The bowling department has taken a massive blow – the loss of record wicket-taker Graham Onions and promising young quick Paul Coughlin has left a gaping void to fill. In Nathan Rimmington, the Northerners have a solid fast-medium bowler, someone with a lot of experience of Sheffield Shield cricket; someone who will have a lot of pearls of wisdom to impart on the youngsters coming through the Durham system. He and the ever-reliable Chris Rushworth have the potential to form a destructive opening bowling partnership. A lot will also depend on how much cricket Durham get out of Mark Wood, who no doubt will be in and around the England setup for much of the summer. If Durham can get a decent amount out of the injury-plagued quick he will provide a nice change up for this bowling attack. Wood can provide a nice variety, his pace together with the swing and accuracy of Rushworth and Rimmington looks a daunting task for any batting lineup. Besides those three, Barry McCarthy and James Weighell will be looking to push on from encouraging maiden first-class campaigns.
Perennial white-ball strugglers, there is no doubt that ground needs to be made up to compete in both limited-overs competitions. The captaincy of Tom Latham in the Royal London One Day Cup will be, if anything, interesting to observe. There is no doubt that there is potential there for a side that only as recently as 2014 were 50-over champions. In last years Blast, a sorry performance saw only 3 wins from 14 matches. The aim must surely be to compete for a qualification spot, and in the likes of Usman Arshad, James Weighell and Barry McCarthy the Jets do possess some firepower which could be used to propel them up the standings this time around. However, I fear the financial heavyweights may put pay to any hopes Durham have of competing in this competition.

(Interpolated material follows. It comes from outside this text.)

by over 100 K. Near or below the simulated amounts of Pt*, DFT's layers rebuild the face or react, so their saturation is unsure, and a real face may go on reacting.", "rev-vdW-DF2": 723.0, "r²SCAN+rVV10": 798.0, "optB88-vdW": 723.0, "RPBE": 773.0}, {"member": "PtF6", "note": "None up to 923 K in rev-vdW-DF2, r²SCAN+rVV10, optB88-vdW and RPBE. PtF4 or PtF5 leaves as fast as its vapour pressure in the model allows at 50 to 75 °C in rev-vdW-DF2; 175 °C in r²SCAN+rVV10; 125 °C in optB88-vdW. That rate is an upper bound, and the pressure can be several powers of ten off, so any etching, onset or end of growth there is unsure. Near or below the simulated amounts of Pt* and F*, DFT's layers rebuild the face or react, so their saturation is unsure, and a real face may go on reacting."}], "agreement": {"margin": 25.0, "all methods but RPBE": {"on_each_member's_sign": {"agree": 4, "disagree": 0}, "on_each_pair's_order": {"agree": 4, "disagree": 0, "too_close_to_tell": 2}}, "all methods": {"on_each_member's_sign": {"agree": 4, "disagree": 0}, "on_each_pair's_order": {"agree": 4, "disagree": 0, "too_close_to_tell": 2}}, "rev-vdW-DF2 against optB88-vdW": {"on_each_member's_sign": {"agree": 4, "disagree": 0}, "on_each_pair's_order": {"agree": 4, "disagree": 0, "too_close_to_tell": 2}, "mean_difference": 6.25, "mean_absolute_difference_as_percent_of_the_mean_size": 3.0, "mean_absolute_difference_in_changes_between_members_as_percent_of_their_mean_size": 18.4}, "r²SCAN+rVV10 against optB88-vdW": {"on_each_member's_sign": {"agree": 4, "disagree": 0}, "on_each_pair's_order": {"agree": 4, "disagree": 0, "too_close_to_tell": 2}, "mean_difference": 50.0, "mean_absolute_difference_as_percent_of_the_mean_size": 8.0, "mean_absolute_difference_in_changes_between_members_as_percent_of_their_mean_size": 36.8}, "RPBE against optB88-vdW": {"on_each_member's_sign": {"agree": 3, "disagree": 0}, "on_each_pair's_order": {"agree": 2, "disagree": 0, "too_close_to_tell": 1}, "mean_difference": 58.3, "mean_absolute_difference_as_percent_of_the_mean_size": 8.8, "mean_absolute_difference_in_changes_between_members_as_percent_of_their_mean_size": 33.3}}}, {"quantity": "the lowest temperature at which one dose of the precursor by itself leaves a C atom a nm² in broken ligands, in K", "methods_and_checks": ["Our own mean-field simulations of thermal ALD on one face of the film, every 25 °C from 50 to 650 °C, with rate constants from plane-wave DFT: rev-vdW-DF2's structures and vibrations, and each functional's single points. Doses are 10 Pa of the precursor for 2 s and 100 Pa of each co-reactant for 10 s. optB88-vdW is close kin to rev-vdW-DF2, and RPBE has no dispersion, which can give a molecule a false barrier to landing. The model has only the film's own surface and buries free carbon only where a quantity says so, so it can miss the decomposition that ends a real window. It assumes that by-products never return, so that an uphill cycle can run, that a dose of Si or B limits itself, and that just one layer of a compound film can react in a cycle, and mixes freely. It also assumes that H and a co-reactant's own species don't crowd the precursor's, though in DFT's layers they do. Many windows rest on that, so a note gives rev-vdW-DF2's value with shared crowding where it differs. Each cycle has its own list of steps, whose choice can change a carbon-bearing precursor's growth hundreds of times, and decide whether there is any. A full layer can jam, since a step's products need their whole size in it, which can give a false lack of growth. Growth can be very sensitive to those sizes: making one residue 7% smaller cut one cycle's a hundredfold, and giving fragments that differ only in H their own sizes, in place of one, moved some onsets by over 200 K, in several functionals alike. Growth counts as the film's where it's near its composition, the precursor doesn't go on depositing with its residues, and no one foreign solid stays favoured, with over one atom a nm² of its foreign elements on the face, through all the doses (in unlimited growth, the precursor's). One usually is after some dose, so a real film may be impure. All four functionals put every checked deposition from a halide, a carbonyl or RuO4 too far uphill, by about half of its enthalpy's mean size, so a lack of growth, or etching, may be false even where they agree. This model missed our pass mark against published processes (70% of each outcome right, and temperatures within 50 K, better than guessing their median and 75% in order). So did an earlier version, whose cases guided its changes. It ran at its own doses, on flat faces, and is fitted to no case, but wasn't built blind to any. Growth counted, self-limited or not, at any temperature that the paper tried, unless one foreign solid stayed favoured. The figures are rev-vdW-DF2's. Its new cases are too few for a pass. Of 6 processes that grew the metal, it grew it in 3, but all of those are just old cases with one more dose. In 6 that grew an oxide or a nitride, it grew no metal, but nothing else either. For 7 precursors, its temperatures of decomposition were a mean 226 K from the published ones (43% of the absolute temperature; +162 K with its sign), or 123 K (24%; +37 K) if their carbon can become graphite, against 85 K for guessing their median. Many of the published ones are only upper bounds, and one is disputed. On the old cases, which are no test of the changes, it grew the metal in 19 of the 24 that did (RPBE in 4, and rev-vdW-DF2 in 1 if every adsorbate crowds every other), and wrongly in 3 of the 11 that didn't. It was off by 78 K (16%; +58 K) in 18 lowest reported temperatures of growth, against 47 K for guessing, and by 267 K (50%; +255 K) in 8 of decomposition, or 126 K (24%; +37 K) with graphite, against 86 K. Temperatures outside 50 to 650 °C count as those ends, and without graphite 9 of the 15 precursors didn't decompose below 650 °C. Most of the processes that grew the metal burn the ligands of Ru, Rh or Ir, and none confirms the model's growth from a chloride, or of a silicide or an aluminide."], "members": [{"member": "Pt(CH2CHCH2)2", "note": "Perhaps lower in rev-vdW-DF2, r²SCAN+rVV10, optB88-vdW and RPBE. With shared crowding, 373 K. Any metal from the precursor by itself grows at this compound face's rates, though it would soon cover the face, so such growth may be false. The precursor's carbon has no sink in the model's main runs, so any that stays shuts the face, and limits the growth by assumption. A lack of deposition by the precursor alone, or a window's upper end, is therefore no sign that it's stable. In the other limit, if its carbon can also become graphite with no barrier, which may be too easy, the precursor alone first goes on depositing at 450 °C in rev-vdW-DF2. Only bare C atoms and chains become graphite, so any other fragments can jam the face, and delay that by over 100 K.", "rev-vdW-DF2": 323.0, "r²SCAN+rVV10": 323.0, "optB88-vdW": 323.0, "RPBE": 323.0}, {"member": "Pt(CH3)2(CO)2", "note": "None up to 923 K in RPBE. With shared crowding, none. Any metal from the precursor by itself grows at this compound face's rates, though it would soon cover the face, so such growth may be false. The precursor's carbon has no sink in the model's main runs, so any that stays shuts the face, and limits the growth by assumption. A lack of deposition by the precursor alone, or a window's upper end, is therefore no sign that it's stable. In the other limit, if its carbon can also become graphite with no barrier, which may be too easy, the precursor alone first goes on depositing at 275 °C in rev-vdW-DF2. Only bare C atoms and chains become graphite, so any other fragments can jam the face, and delay that by over 100 K.", "rev-vdW-DF2": 773.0, "r²SCAN+rVV10": 823.0, "optB88-vdW": 798.0}, {"member": "Pt(CH3)2(cod)", "note": "Any metal from the precursor by itself grows at this compound face's rates, though it would soon cover the face, so such growth may be false. The precursor's carbon has no sink in the model's main runs, so any that stays shuts the face, and limits the growth by assumption. A lack of deposition by the precursor alone, or a window's upper end, is therefore no sign that it's stable. In the other limit, if its carbon can also become graphite with no barrier, which may be too easy, the precursor alone first goes on depositing at 550 °C in rev-vdW-DF2. Only bare C atoms and chains become graphite, so any other fragments can jam the face, and delay that by over 100 K.", "rev-vdW-DF2": 348.0, "r²SCAN+rVV10": 398.0, "optB88-vdW": 348.0, "RPBE": 548.0}, {"member": "Pt(CH3)3Cp", "note": "None up to 923 K in RPBE. Perhaps lower in optB88-vdW. With shared crowding, 448 K. The precursor's carbon has no sink in the model's main runs, so any that stays shuts 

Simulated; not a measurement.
{"material": "amorphous Ta₀.₆Al₀.₄O₂.₁ on InGaAs₂", "family": "amorphous insulators on silicon, germanium and other cubic channels", "design": {"channel": "InGaAs2", "host": "Ta", "guest": "Al", "share": 0.4, "nitrogen": 0}, "what": "one periodic stack of amorphous Ta₀.₆Al₀.₄O₂.₁ and InGaAs₂(001), with two interfaces", "formula": "Al19Ga24In24Ta29As40O113", "method": "A stack is periodic, with two abrupt interfaces on InGaAs₂(001), and has no native oxide, interlayer, hydrogen or fixed charge. Both of the channel's faces end in Ga and In. The insulator has just enough extra anions to take the electrons of the faces' cut bonds. The channel is an unstrained, ordered cell of eight atoms, and not a random alloy. The insulator was melted and quenched between the faces by the learned potential PET-MAD, with every mass set to 25 u, under restraints that keep the channel whole, its back bonds free of anions, the anions apart and the film unpolarised. Then r²SCAN relaxed it for up to about eight steps at one k-point, with the channel's inner planes held, and lined up the two sides by the potentials at their atoms. The insulator's edges are medians over 6 cells of the glass alone, which PET-MAD quenched and r²SCAN relaxed. They are from PBE0 with 1/ε∞ of exact exchange, in one snapshot of PET-MAD's zero-point and 300 K vibrations. The channel's edges are HSE06's at r²SCAN's lattice, with the valence edge raised as spin–orbit coupling raises r²SCAN's. The code is our DFT code, but for the channel's lattice and spin–orbit shift and the glass's ε∞, which are VASP's.", "check_against_measurements": {"summary": "This method failed its check, against internal photoemission from one group on 12 channels and photoemission from seven groups on silicon. Between channels, a change in the insulator's conduction edge over the channel's valence edge was 0.68 eV off (root mean square), where 0.5 was allowed and predicting no change gives 0.70. A change of insulator was 0.69 eV off for electrons, against 0.64, and 0.87 for holes, against 0.92. Without silica, both were about twice as far off as predicting no change. Against internal photoemission, the conduction edges of insulators other than silica lay 0.5 eV too low on silicon, on average, and 0.5 eV too high on germanium. Barriers for holes were 0.7 eV too high on average, and Al₂O₃'s and HfO₂'s on silicon 0.9 to 2.3 eV too high. Nine of the alloy channels weren't compared, SiGe among them. The channel's gap, which the barrier for electrons subtracts, is unchecked, as are the density, the permittivity and the bonds.", "properties": {}}, "caveats": ["The potential feels no long-range field, and it sets where the ions near the interface end up, and so the interface's dipole. Melting eight pairs again in r²SCAN moved their mean barriers by up to 0.7 eV, and the standard errors leave that out.", "A stack has a gap if r²SCAN gives it over 0.3 eV at its one k-point. The others are averaged in, and the mean is unsound if they are the majority.", "By our own rule, a cell is partly crystallised if its cations' strongest Bragg peak is over half a perfect crystal's. Glassy ones have 0.15 to 0.4 of it, and some lie between.", "The hybrid's gaps of these glasses can miss those of real films by about 2 eV either way. Silica's is 9.9 eV against a measured 8.9 (Afanas'ev and Stesmans, 2000)."], "this_stack": {"electron_barrier_ev": 2.746, "hole_barrier_ev": 3.101, "r2scan_gap_at_one_k_point_ev": 1.597}, "mean_of_all_stacks": {"electron_barrier_ev": 2.43, "hole_barrier_ev": 3.416, "percent_with_a_gap": 100.0}, "partly_crystallised": false, "strongest_bragg_peak_of_the_cations": 0.202, "mean_atom_of_the_channel_faces": {"bonds_to_insulator_anions": 2.25, "bonds_to_insulator_cations": 0.25, "bonds_along_the_face": 0.125, "share_with_under_four_bonds": 0.0}, "largest_force_left_ev_angstrom": 0.158, "quench_ps": 14.1, "structure_from_learned_potential": {"lattice_angstrom": [[11.782, 0.0, 0.0], [0.0, 11.782, 0.0], [0.0, 0.0, 34.021]], "sites_fractional": [["Ga", 0.0138, 0.0189, 0.4257], ["In", 0.2425, 0.2396, 0.425], ["Ga", 0.011, 0.532, 0.4373], ["In", 0.2278, 0.7465, 0.422], ["Ga", 0.5143, 0.0187, 0.4233], ["In", 0.715, 0.2217, 0.432], ["Ga", 0.4658, 0.4647, 0.4338], ["In", 0.7218, 0.7513, 0.4396], ["As", 0.1058, 0.3828, 0.3921], ["As", 0.3858, 0.13, 0.3818], ["As", 0.0996, 0.876, 0.382], ["As", 0.3871, 0.623, 0.3924], ["As", 0.6056, 0.3711, 0.3893], ["As", 0.8829, 0.138, 0.3894], ["As", 0.6163, 0.8719, 0.3872], ["As", 0.872, 0.6313, 0.3949], ["Ga", 0.0001, 0.2571, 0.3461], ["In", 0.2487, 0.9983, 0.344], ["Ga", 0.9871, 0.7413, 0.3451], ["In", 0.2491, 0.4978, 0.3476], ["Ga", 0.5011, 0.2538, 0.3429], ["In", 0.7537, 0.001, 0.3465], ["Ga", 0.5007, 0.748, 0.3459], ["In", 0.7484, 0.4991, 0.3487], ["As", 0.1151, 0.125, 0.303], ["As", 0.385, 0.375, 0.303], ["As", 0.1151, 0.625, 0.303], ["As", 0.385, 0.875, 0.303], ["As", 0.6151, 0.125, 0.303], ["As", 0.885, 0.375, 0.303], ["As", 0.6151, 0.625, 0.303], ["As", 0.885, 0.875, 0.303], ["Ga", 0.0, 0.0, 0.2597], ["In", 0.25, 0.25, 0.2597], ["Ga", 0.0, 0.5, 0.2597], ["In", 0.25, 0.75, 0.2597], ["Ga", 0.5, 0.0, 0.2597], ["In", 0.75, 0.25, 0.2597], ["Ga", 0.5, 0.5, 0.2597], ["In", 0.75, 0.75, 0.2597], ["As", 0.1151, 0.375, 0.2164], ["As", 0.385, 0.125, 0.2164], ["As", 0.1151, 0.875, 0.2164], ["As", 0.385, 0.625, 0.2164], ["As", 0.6151, 0.375, 0.2164], ["As", 0.885,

Predictions: County Championship – I feel a middling campaign is on the cards; there will be plenty of highs and lows as is ever the case with Durham. I, along with the majority of the cricketing community, will be rooting for Durham to rise in the face of the adverse position they have been placed into by the ECB
Royal London One Day Cup: 6th
T20 Blast: 8th.
You can follow Charlie on Twitter @AVCJX
By Hector Cappelletti
Where? The Ageas Bowl, Southampton
Ins: Chris Sole (YTH), Sam Northeast (Kent), Hashim Amla (SA, 3-month deal)
Outs: Michael Carberry (Leicestershire), Will Smith (Durham)
Key man: Hashim Amla
Last Year: County Championship: 5th, RLODC: 6th, T20 Blast: S/F
2018 Odds: County Championship: 7/1, RLODC: 11/1, T20: N/A - Odds powered by Oddschecker.com
Twelve months on and the smell still lingers. If anything it has become stronger. Hampshire continues to be the Grinch that keeps on grinching. Post copping plenty of scorn for the demotion of Durham and the whole Kolpak farrago little has changed in terms of cause celebres in the intervening period. The club managed to dodge the relegation bullet again at the conclusion of the 2017 summer, reigning champions Middlesex dropping to the second division instead, before a winter of discontent.
Limited overs skipper James Vince was surprisingly included in the Ashes party and for almost four hours and eighty-three glorious runs, it appeared as if the West Sussex native was set to fulfil his promising potential and become the mirror image of David Gower. The calamitous run out which followed was arguably a metaphor for England’s chances and Vince regressed back to the norm, each edged drive to the slips provoking further howls of derision. Liam Dawson last winter, James Vince this and Mason Crane’s ignominious debut amid much trumpeting of his abilities seemed to provide further grist to the mill against Hampshire.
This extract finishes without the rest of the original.